Is this a known issue?

I have followed the GitHub README.
I have checked the Qwen documentation and cannot find an answer there.
I have checked the documentation of the related framework and cannot find useful information.
I have searched the issues and there is not a similar one.

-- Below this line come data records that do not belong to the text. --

Formula	Symmetry	System	Theory	Remark	Result
solid solution of osmium in platinum at a temperature of 450 K	-	-	ML-r2SCAN	-	intergranular segregation free energy 0.00 eV
amorphous Ti$_{0.69}$Y$_{0.17}$Ca$_{0.14}$O$_{1.29}$N$_{0.32}$	-	-	ML-r2SCAN	a learned potential made the glass	static dielectric constant ε$_0$ 26.5
cesium (110)/ScPt (110)	-	-	ML-r2SCAN+rVV10	this method failed a lab check	work of separation per unit area 0.71 J/m^2
nickel monoaluminide (110)–indium monoselenide monolayer interface	-	-	ML-r2SCAN+rVV10	-	unrelaxed separation energy per unit area 0.37 J/m^2
orthorhombic Ag$_2$GeTe$_3$ (190) surface	Cmc2$_1$	from the bulk band edges	ML-HSE06	-	ionization potential (IP) 5.27 eV
Cu$_2$CdSnTe$_4$ (101)/potassium auride oxide (110)	-	-	ML-r2SCAN+rVV10 with HSE06 band edges	-	band offset VBM(Cu$_2$CdSnTe$_4$) − VBM(K$_3$AuO) 0.07 eV
Ba2AlSi	Amm2	(010) surface	ML-r2SCAN	-	DFT-r2SCAN H$_2$O adsorption energy -0.75 eV
scandium oxide (110) (bixbyite structure)–hafnium (0001) interface	-	-	ML-r2SCAN+rVV10 with HSE06 band edges	-	Φ$_{Bn}$ 1.19 eV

Information about environment

python 3.12
显卡 : RTX5080 单张
CUDA Version: 12.9
torch==2.7.0+cu128
transformers==4.51.3

Log output

2.7.0+cu128
4.51.3
C:\actions-runner\_work\pytorch\pytorch\pytorch\aten\src\ATen\native\cuda\TensorCompare.cu:112: block: [0,0,0], thread: [0,0,0] Assertion `input[0] != 0` failed.
Traceback (most recent call last):
  File "D:\PycharmProjects\Qwen3\bug_report.py", line 48, in <module>
    output_ids = model.generate(**inputs, max_new_tokens=120)
                 ^^^^^^^^^^^^^^^^^^^^^^^^^^^^^^^^^^^^^^^^^^^^
  File "D:\anaconda3\Lib\site-packages\torch\utils\_contextlib.py", line 116, in decorate_context
    return func(*args, **kwargs)
           ^^^^^^^^^^^^^^^^^^^^^
  File "D:\anaconda3\Lib\site-packages\transformers\generation\utils.py", line 2465, in generate
    result = self._sample(
             ^^^^^^^^^^^^^
  File "D:\anaconda3\Lib\site-packages\transformers\generation\utils.py", line 3476, in _sample
    next_tokens = torch.multinomial(probs, num_samples=1).squeeze(1)
                  ^^^^^^^^^^^^^^^^^^^^^^^^^^^^^^^^^^^^^^^
RuntimeError: CUDA error: device-side assert triggered
Compile with `TORCH_USE_CUDA_DSA` to enable device-side assertions.

Description

Steps to reproduce

This happens to Qwen3-0.6B and Qwen3-1.7B（其余未测试）.
The problem can be reproduced with the following steps:

运行以下代码

import warnings

import transformers

warnings.filterwarnings("ignore", category=FutureWarning)
warnings.filterwarnings("ignore", message="Failed to load image Python extension.*")

import torch

from transformers import AutoModelForCausalLM, AutoTokenizer, get_scheduler
from transformers.models.qwen2.tokenization_qwen2_fast import Qwen2TokenizerFast
from transformers.models.qwen3.modeling_qwen3 import Qwen3ForCausalLM

from torch.optim import Adam
import os


if __name__ == '__main__':
    print(torch.__version__)
    print(transformers.__version__)

    os.environ['CUDA_LAUNCH_BLOCKING'] = '1'
    model_name = "../dl_models/Qwen3-0.6B" # local
    device = "cuda" if torch.cuda.is_available() else "cpu"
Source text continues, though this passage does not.